Researcher Bo-mi Lee Emphasizes Volatility and Regulatory Needs
A finance and economics-focused think tank in South Korea has advised against the approval of spot crypto exchange-traded funds (ETFs) in the nation. Bo-mi Lee, a researcher at the Korea Institute of Finance, highlighted the volatility and risks associated with cryptocurrencies, calling for more research and regulatory measures.
Global Experience Shows More Losses than Gains
In her paper, Lee argued that the experiences with spot Bitcoin (BTC) and Ether (ETH) ETFs in various countries show that the losses often outweigh the benefits. The introduction of spot crypto ETFs, she contended, could undermine South Korea’s financial stability.

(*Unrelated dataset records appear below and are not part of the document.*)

Machine-learning estimates (not simulated directly).

La3CaRh4 (P4/mmm) by ML-DFT-r2SCAN → plasma frequency 3.9 eV
tetragonal Mo3Ta (P4/nmm) by ML-DFT-r2SCAN → plasma frequency 6.8 eV
monoclinic Sn2Cu5In3CeLa4 (C2/m) by ML-DFT-r2SCAN → plasma frequency 2.0 eV
CaNiPdP2 (I-4m2) by ML-DFT-r2SCAN → plasma frequency 4.8 eV
Mg5In2Si (Immm) by ML-DFT-r2SCAN → plasma frequency 6.3 eV
tetragonal Co13Ga11Ge11 (I-42d) by ML-DFT-r2SCAN → plasma frequency 2.3 eV
tetragonal RhZn8 (I4/mmm) by ML-DFT-r2SCAN → plasma frequency 6.7 eV
monoclinic Al2MoTi (P2_1/m) by ML-DFT-r2SCAN → plasma frequency 3.1 eV
La2Al21Ge3Ir12 (P4/m) by ML-DFT-r2SCAN → plasma frequency 3.0 eV
BiZr2N3 (Immm) by ML-r2SCAN, from the Fermi surface → mean plasma frequency 5.0 eV
tetragonal ZnPtGe (P4/nmm) by ML-r2SCAN, from the Fermi surface → mean plasma frequency 6.6 eV
tetragonal Pd5MoGe4 (P4/mmm) by ML-DFT-r2SCAN → plasma frequency 5.1 eV
cubic AlRh4Fe3 (Im-3m) by ML-DFT-r2SCAN → plasma frequency 4.4 eV
trigonal Zn2Ag2Ba3P4 (P-3m1) by ML-r2SCAN+rVV10 → plasma frequency 0.6 eV
LaAu11Zn (C2/m) by ML-DFT-r2SCAN → plasma frequency 4.6 eV
tetragonal In2AgY6 (P4_2/mnm) by ML-DFT-r2SCAN → plasma frequency 1.7 eV
monoclinic Nb3Zr15C5N10 (P2_1/m) by ML-DFT-r2SCAN → plasma frequency 3.2 eV
trigonal Y4Ba5 (P-3) by ML-DFT-r2SCAN → plasma frequency 1.2 eV
monoclinic Ru5NiNb4 (C2/m) by ML-r2SCAN, from the Fermi surface → mean plasma frequency 3.1 eV
Ta2Fe2Pt (P4/mbm) by ML-DFT-r2SCAN → plasma frequency 3.0 eV
NdSc7Al8Zn7Au8 (P4/mmm) by ML-DFT-r2SCAN → plasma frequency 3.6 eV
trigonal AlFe8V3 (P-3m1) by ML-DFT-r2SCAN → plasma frequency 3.0 eV
cubic Au7AlTi2Ba (Im-3m) by ML-DFT-r2SCAN → plasma frequency 3.0 eV
LaCr2As2 (I4/mmm) by ML-DFT-r2SCAN → plasma frequency 2.9 eV
orthorhombic PdMg2Sc (Cmcm) by ML-DFT-r2SCAN → plasma frequency 4.0 eV
hexagonal Au4Pd18BiCu (P-6m2) by ML-DFT-r2SCAN → plasma frequency 3.8 eV
BaYAuGe3 (Cmm2) by ML-DFT-r2SCAN → plasma frequency 3.0 eV
Ca8Zn4Ga2Ag5Ge (C2/m) by ML-DFT-r2SCAN → plasma frequency 3.0 eV
tetragonal Ir6Ga6In3Mg3Y2Sr4 (P4mm) by ML-DFT-r2SCAN → plasma frequency 3.2 eV
Pd5Sn3 (Cmmm) by ML-DFT-r2SCAN → plasma frequency 5.4 eV
orthorhombic SnAg3CuSr (Pmm2) by ML-DFT-r2SCAN → plasma frequency 4.6 eV
KFeBi2Sb (Pmma) by ML-r2SCAN+rVV10 → plasma frequency 2.6 eV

Estimates, from a fitted model

ML-estimated bandgap [electron-volts]
Ca2Nb1.7P0.3O7 | 4.06
Al2Se2.43Te0.57 | 2.95
FeLa3NaS7 | 1.45
La4Fe(BiSe5)2 | 0.64
BO12P3Y2 | 7.97
Al0.8Ga1.2O3 | 5.87
FeInS4Sc (Pnma) | 1.42
Br4Rb6S | 3.56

triclinic BaZnAs2O7 in P-1, triclinic, at a temperature of 300 K
functional: ML-r²SCAN
κ-weighted median phonon speed: 2.2 km/s

hexagonal Mo2Se3O in P-6m2, hexagonal, at a temperature of 300 K
functional: ML-r2SCAN+rVV10
κ-weighted median phonon speed: 3.0 km/s

trigonal Al2Ag2O7 in P-3m1, trigonal, at a temperature of 300 K
functional: ML-r2SCAN+U
κ-weighted median phonon speed: 3.5 km/s

trigonal RbSiS3 in P-31m, trigonal, at a temperature of 300 K
functional: ML-r2SCAN+rVV10
κ-weighted median phonon speed: 2.2 km/s

Y2Zr7Pa7Mo9O49 in P-31c, at 300 K
functional: ML-r2SCAN+U
κ-weighted median phonon speed: 2.9 km/s

Ce2ScCoTc2O9 in R3, at 300 K
functional: ML-r2SCAN+U
κ-weighted median phonon speed: 3.1 km/s

triclinic Y4MnSi3O14 in P1, triclinic, at a temperature of 300 K
functional: ML-r2SCAN+U
κ-weighted median phonon speed: 3.5 km/s

rhombohedral Tb4S3O3 in R-3m, rhombohedral, at a temperature of 300 K
functional: ML-r²SCAN
κ-weighted median phonon speed: 2.5 km/s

# Predictions of a model fitted to DFT (not calculations)

ML-HSE06 with spin–orbit coupling gives Al0.375Ga0.625As0.875P0.125/AlGaAs (Al fraction 0.5) grown on GaAs(001) (remark: this method failed a lab check) a CBO (Al0.5Ga0.5As − Al0.375Ga0.625As0.875P0.125) of 0.03 eV. ML-r2SCAN+U, with HSE06's ε∞ gives Mg3Re2SnF18 (space group R-3) an ε_s of 5.04. ML-r2SCAN with hybrid band edges predicts that the Sr2La2O5/gallium nitride interface (remark: a learned potential made the glass; this method failed a lab check) has an electron injection barrier of 1.36 eV. ML-r2SCAN meta-GGA predicts that amorphous SiO2/HfO2 with an oxide layer of 75% Cs and 25% Zr (remark: a learned potential made the glass; this method failed a lab check; the HfO2 is largely crystalline) has a change in threshold voltage of -1.700 V. ML-RPBE gives a (212)-oriented surface of Ni5SnSi (space group P4/mmm) a *OH adsorption energy ΔE from RPBE of -0.32 eV. ML-r2SCAN meta-GGA gives VRuMg (space group Cmc2_1) a bulk modulus B of 130 GPa. ML-r2SCAN+U and HSE06 predicts that AuCoF6 (space group R-3) has an ε_s of 6.9. ML-r2SCAN+rVV10 predicts that melt-quenched amorphous Se40Si31Te25Ge4 (remark: a learned potential made the glass) has a ΔE_f of -0.22 eV/atom.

Potential Risks to Financial Stability
Lee explained that approving spot crypto ETFs could lead to significant capital inflow into the crypto market as digital asset prices rise. This could result in inefficient resource allocation and exacerbate financial market liquidity issues, ultimately harming the health of financial companies when prices fall.
Call for More Research and Understanding
Due to these potential issues, Lee stressed the need for thorough research into the risks and benefits of spot crypto ETFs. She argued that, at present, the potential losses appear greater than the benefits. Additionally, Lee pointed out that there is still a limited understanding of the true value of digital assets, which are known for their high volatility. Introducing such products might mislead market participants into believing these assets are “proven.”
Regulatory Measures Needed
Lee also emphasized that the introduction of spot crypto ETFs would increase risks, and she called for well-prepared regulatory measures to mitigate these risks. She noted the uncertainty surrounding the impact of digital assets on investors and the financial market, urging regulators to establish sufficient measures before approving such ETFs.
Stricter Rules for Crypto Exchanges in South Korea
In related news, South Korea’s financial regulator is tightening rules on crypto assets to protect users. Beginning July 19, registered crypto exchanges will be legally required to evaluate the tokens listed on their platforms. They must decide whether to continue supporting or delist these tokens, reviewing over 600 crypto assets.
Severe Penalties for Non-Compliance
Exchanges that fail to comply with the new regulations will face severe penalties, including fines and potential jail sentences. This move reflects the country’s effort to ensure better oversight and protection for crypto investors.